House sharing between pensioners and young single jobseekers in London and the South-east will be encouraged by the British government as part of a radical Department of Health shake-up of social care.

Pensioners in large houses, who are often lonely, will be invited to offer a spare room to younger people in return for routine help around the house, including doing the shopping.

The plans will be part of a Green Paper this autumn to tackle the breakdown of traditional support by families for elderly relatives which the Government estimates is worth £50bn a year. Ministers believe it will help tackle the increasing problem of "adult abuse".

Stephen Ladyman, the Health minister in charge of social care, said the voluntary house-sharing scheme could be put on a national footing, with possible state funding.

Mr Ladyman said: "In return for subsidised rent, young, single jobseekers in London and the South-east could be invited to live with an older person, do a bit of shopping and agree to spend a bit of time during the week, chatting to them, involving them in their lives.

"You do something about the housing problem and the fact that young people need a bit of help to get their first job; and you have got somebody bringing a little bit of quality into an older person's life."

Ministers are aware that many pensioners value their independence, and will not want to share their homes. But Mr Ladyman has told officials to "think outside the box" for a Green Paper to be published in the autumn on improving social care for the elderly.

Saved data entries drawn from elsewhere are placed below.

Relaxed point defects in Sb3O4F7 (P21/m)

Each is one defect in a periodic cell, named by the atoms that it adds and removes. Nearby atoms may have rearranged, and its site needn't be the most stable one. Unless it was free, the lattice is the bulk crystal's, which may come from another functional.

One interstitial O atom (F56O33Sb24, charge -2), loosely relaxed in r2SCAN+rVV10:
113
Lattice="2.4086 7.8293 -6.3021 2.4086 -7.8293 -6.3021 -11.9765 0 -6.3052" pbc="T T T"
O -6.104 -0.895 -17.129
Sb -6.562 1.309 -16.573
O -7.314 2.934 -15.787
F -4.988 0.99 -15.616
F -7.544 -2.881 -15.262
F -7.681 0.485 -15.283
F -3.093 -0.957 -14.707
F -6.116 -0.947 -13.901
O -8.775 -4.897 -13.676
F -5.996 2.932 -13.707
Sb -1.585 -0.974 -13.623
O -8.844 2.938 -13.621
O -8.88 -1.006 -13.547
O -1.863 -2.934 -13.236
O -1.871 0.983 -13.206
F -4.524 -2.846 -12.88
Sb -7.105 -4.894 -12.709
F -4.56 0.979 -12.745
Sb 2.567 0.986 -12.687
F -4.562 4.892 -12.746
Sb -7.301 -1.073 -12.459
F -0.151 -0.98 -12.426
Sb -7.343 2.934 -12.432
O -7.406 -6.814 -12.225
O -7.403 -2.974 -12.23
O -7.575 0.957 -12.094
O -7.574 4.912 -12.091
O -2.829 -0.979 -11.954
O -2.844 2.938 -11.943
F -5.495 -4.896 -11.681
O 4.175 1.039 -11.703
Sb -3.174 -2.942 -11.6
Sb -3.141 0.974 -11.544
Sb -3.142 4.901 -11.545
F 1.323 -2.968 -11.252
F -5.801 -0.935 -11.302
F -5.8 6.805 -11.303
F 1.397 0.865 -11.235
F -5.918 2.935 -11.179
O -8.047 -4.893 -11.035
O -8.513 -1.066 -10.83
O -8.567 2.935 -10.802
F -1.683 -2.961 -10.486
Sb -8.815 0.88 -10.46
F -1.624 0.973 -10.47
F -1.626 4.905 -10.469
Sb -8.816 4.989 -10.458
Sb -8.974 -3.269 -10.269
F 2.352 2.941 -10.156
F -4.327 -6.834 -10.142
F -4.325 -2.954 -10.138
F -4.264 0.979 -10.058
F -4.265 4.896 -10.059
F 2.687 -1.119 -10.039
F 0.168 -4.892 -9.548
F 0.135 -0.963 -9.505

Home-share schemes are already being organised by some voluntary groups. "Maybe we need to do more to help the voluntary sector to organise it, more to advertise it, maybe there are things we could do - maybe subsidise the administration of it or use grants to get home share started," he said.

Other ideas he is pursuing for the consultation document include creating a carers' website, like the eBay auction, where those who can provide help to the elderly can post what they can offer on the internet and the elderly can pick and choose.

Care swapping is also likely to find its way into the Green Paper. This would provide voluntary back-up on behalf of family members, who cannot regularly visit their own relatives in need of care, in return for a few hours a week of voluntary help in their own area.

Mr Ladyman told carers in a survey for the Green Paper that while people find it completely unacceptable to treat children badly, society allowed it to happen to adults. "There is a feeling that adults can look after themselves. For most adults that is true but a lot of adults in the care system cannot look after themselves.

It is one of the reasons we have been much slower to deal with adult abuse than we have with children's abuse," he said. "In the old days all the family would have been in the same location. We would have seen ourselves having responsibilities towards each other which we no longer see ourselves as having. We all fly the nest without a second's thought about what will happen when the family gets old."

One of the most controversial changes will be a proposal for the elderly to receive direct payments or be given their own budgets for care. Mr Ladyman said they could also benefit from independent assessors, rather than having their cases assessed by NHS or council assessors, who could feel constrained by financial limits.